Signature dishes, cocktails, and bespoke sake bowls evoke a meeting of Japanese and Brooklynite influences.

(Gary Landsman)

Following a “home-cooked” approach, Rule of Thirds draws on the Japanese concept of mottainai, which connotes mindfulness, gratitude, and intention. A tiered menu works perfectly with a robust cocktail list as small binchotan bites work their way up to a substantial panko-breaded pork blade. Fresh takes on fish, meat, rice, and legumes pair perfectly with uniquely designed drinks with names like Jazz Lingo, Neon Geisha, and Umami Grog.

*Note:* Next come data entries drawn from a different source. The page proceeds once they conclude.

{"formula": "hexagonal barium aluminum oxide", "sg": "P6_3, hexagonal", "case": "(10-11) face", "xc": "r2SCAN+rVV10", "γ_surf [J/m²]": 1.68}
{"formula": "Dy2Ni2Cd3", "sg": "Cmmm", "case": "(010) surface, no spin", "xc": "r2SCAN", "γ_surf [J/m²]": 0.89}
{"formula": "PrBi3Se6", "sg": "P2_1/m, monoclinic", "case": "(1 0 -1) face", "xc": "r2SCAN+rVV10", "γ_surf [J/m²]": 0.38}
{"formula": "HfNi4P2", "sg": "P4_2/mnm, tetragonal", "case": "(2 2 1) face, ISPIN = 1", "xc": "r2SCAN", "γ_surf [J/m²]": 1.88}
{"formula": "SrCu4Si2", "sg": "Cmmm", "case": "(130) surface", "xc": "r2SCAN", "γ_surf [J/m²]": 1.04}
{"formula": "cubic strontium titanium trioxide", "case": "(2 1 1) face", "xc": "r2SCAN+rVV10", "γ_surf [J/m²]": 1.48}
{"formula": "CaLa2Sb2", "sg": "I4/mmm, tetragonal", "case": "(1 1 4) face", "xc": "r2SCAN+rVV10", "γ_surf [J/m²]": 0.85}
{"formula": "BeCdSi2Sb4", "sg": "I-4, tetragonal", "case": "(1 1 0) face", "xc": "r2SCAN", "remark": "may be polar", "γ_surf [J/m²]": 0.61}
{"formula": "BaNdGaO4", "sg": "I4mm, tetragonal", "case": "(0 0 1) face", "xc": "r2SCAN", "γ_surf [J/m²]": 0.87}
{"formula": "CuInSnSe4", "sg": "I-4, tetragonal", "case": "(0 0 1) face", "xc": "r2SCAN+rVV10", "γ_surf [J/m²]": 0.60}
{"formula": "Ba2Ru3O10", "sg": "C2/m, monoclinic", "case": "(0 0 1) face", "xc": "r2SCAN", "γ_surf [J/m²]": 0.58}
{"formula": "PdTe5", "sg": "P2/m, monoclinic", "case": "(1 0 -1) face", "xc": "r2SCAN+rVV10", "γ_surf [J/m²]": 0.43}
{"formula": "Cs2Ti2O5", "sg": "C2/m", "case": "(110) surface", "xc": "r2SCAN", "γ_surf [J/m²]": 0.42}
{"formula": "Sc2Nb3Ge3", "sg": "Amm2, orthorhombic", "case": "(1 0 1) face", "xc": "r2SCAN", "γ_surf [J/m²]": 1.87}
{"formula": "SrZnSe2", "sg": "P-4m2, tetragonal", "case": "(2 1 0) face", "xc": "r2SCAN+rVV10", "remark": "perhaps lowered by a distortion", "γ_surf [J/m²]": 0.30}
{"formula": "Na3NdBr6", "sg": "R3", "case": "(10-17) surface", "xc": "r2SCAN+rVV10", "γ_surf [J/m²]": 0.27}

DFT results

Mo1 Nb1 Se8 W2 (Pmm2), -1.5% equibiaxial strain in (010) | PBE+D3(BJ) | calculated E<sub>g</sub>: 0.0 eV
AlAg3 (Pm-3m) | MACE-MPA-0 (machine-learned potential) | softest optical mode frequency at q = 0 (negative if unstable): 81.94 cm^-1
Ga6Te3SeS2, sheet | HSE06@PBE | calculated min. direct gap: 2.248 eV
Bi2 O6 Ru1 V1 (P4/mmm), under 8 GPa | PBEsol+U+D3(BJ) (remark: doubtful) | calculated E<sub>g</sub>: 0.0 eV
Cd3ZnS4 (Cm), +2.4% uniaxial strain along [100], other dimensions held | DFT (r2SCAN) | hole effective mass (harmonic mean over directions): 0.428 mₑ | strain energy: 3.526 meV per atom | stress along the uniaxial loading direction (positive for tension): 2.232 GPa
Al3 B1 N4 (P3m1), under 2 GPa | GW (G0W0 from PBE) | calculated min. direct gap: 6.298 eV
Al1 Ga2 In1 O6 (R3), biaxially strained by -3% in the (0001) plane, cell otherwise fixed | PET-OMat-S (machine-learned potential) | strain energy: 31.10 meV per atom | mean in-plane stress (negative in compression): -17.02 GPa
Cd4 S1 Se2 Te1 (Cm) | Stillinger-Weber (force field) | average volume per atom: 28 Å³ per atom
PtPd3Ge4 (Pm), -1% biaxial strain in the (001) plane | DFT (PBEsol) | d<sub>max</sub> from Pt to its first coordination shell: 2.976 Å | strain along the (001) plane normal: 1.243 %
Ge3 Pt8 Si5 (Pm), -1% equibiaxial strain in (001) | DFT (PBE) | a: 5.656 Å | b: 3.626 Å | lattice parameter c: 12.29 Å | mass density: 12.64 g/cm3 | average nearest-neighbor distance ⟨d<sub>NN</sub>⟩: 2.447 Å | minimum first-shell distance around Si: 2.405 Å
Ge1 Se4 Sn1 (P2/m), +1% [001] uniaxial strain | DFT (LDA) | calculated E<sub>g</sub>: 0.0 eV
silica (SiO<sub>2</sub>) (P6<sub>2</sub>22), -1% equibiaxial strain in (10-10) | DFT (r2SCAN) | strain energy: 2.119 meV per atom | mean in-plane stress (negative in compression): -2.242 GPa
Calculated properties

| Formula | Case | Method | Remark | Quadrupole coupling C_Q of ¹⁷O [MHz] |
|---|---|---|---|---|
| InGaZnO4 (amorphous) | O atom (bonded to 2 In and 1 Ga; 3.82 Å from the defect) at interstitial H (charge -1; as H on metal; nearest metals Zn at 1.6 Å, Zn at 1.7 Å, Ga at 2.5 Å, Ga at 2.8 Å and In at 3.5 Å) | LAK on r2SCAN geometries | such values missed their lab check; a learned potential made the glass; usually not the lowest form at this charge; includes a lasting rearrangement of the glass | 5.15 |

* CaB₆ (space group Pm3̄m, cubic), (110) surface plane, 5.9 Å thick film: DFT-r2SCAN E_surf 3.05 J m⁻²
* Pt₂GeSi (space group Pmma, orthorhombic), (100) surface plane, 9.9 Å thick film: DFT-PBE E_surf 0.54 J m⁻²
* Bi₂Sb₂SeTe₅ (space group Pm, monoclinic), nanosheet, 1-layer-thick film: rev-vdW-DF2 (remark: doubtful) E_vac − E_CBM 4.52 eV
* Ga5PAs2Sb2 (space group R3m), (11-20) surface, 4.1 Å film: DFT-r2SCAN mean distance to the closest neighbouring atom 2.431 angstrom, film thickness measured between the outermost atomic centers 3.014 angstrom, closest atom–atom distance 2.281 angstrom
Calculated properties

Compound & Space group & Functional & Computed VBM–CBM gap [eV] \\
\hline
Al3PAs2 & P3m1 & HSE06@PBE & 1.96 \\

Regionally sourced ingredients are prepared using a range of Japanese culinary techniques and are served in locally sourced design accessories. An unmatched sake cellar is articulated in one-off bowls and carafes, specially designed for Rule of Thirds by Greenpoint artisanal practice Soto Ceramic while Erin Louise Clancy was responsible for the restaurant’s dishware. Bespoke metal pendant lamps by Studio Beson were inspired by a Japanese space-purifying ritual.

Jade velvet banquettes intertwine within solid Douglas fir armatures and panelling, a nod to traditional Japanese architecture.

(Gary Landsman)

Love is Enough founder Loren Daye and her team carried out a scheme that focuses on cohesion and serenity. Douglas fir and jade velvet elements join a slew of decorative ceramic vessels to contrast with the existing nArchitects-designed building’s raw industrial character. Flexible wooden furniture and paneled inserts help distinguish this cozy saloon from the rest of A/D/O’s open-plan space.

Geometric elements, including an angular lighting element that helps frame the main bar, imbue the space with a contemporary feel.

(Gary Landsman)

Framed by a three-sided shadow box chandelier, the dusty mint tile and walnut counter bar offers guests direct access to an open kitchen. Curated by nearby nursery Tula House, an abundance of plants helps tie the project together.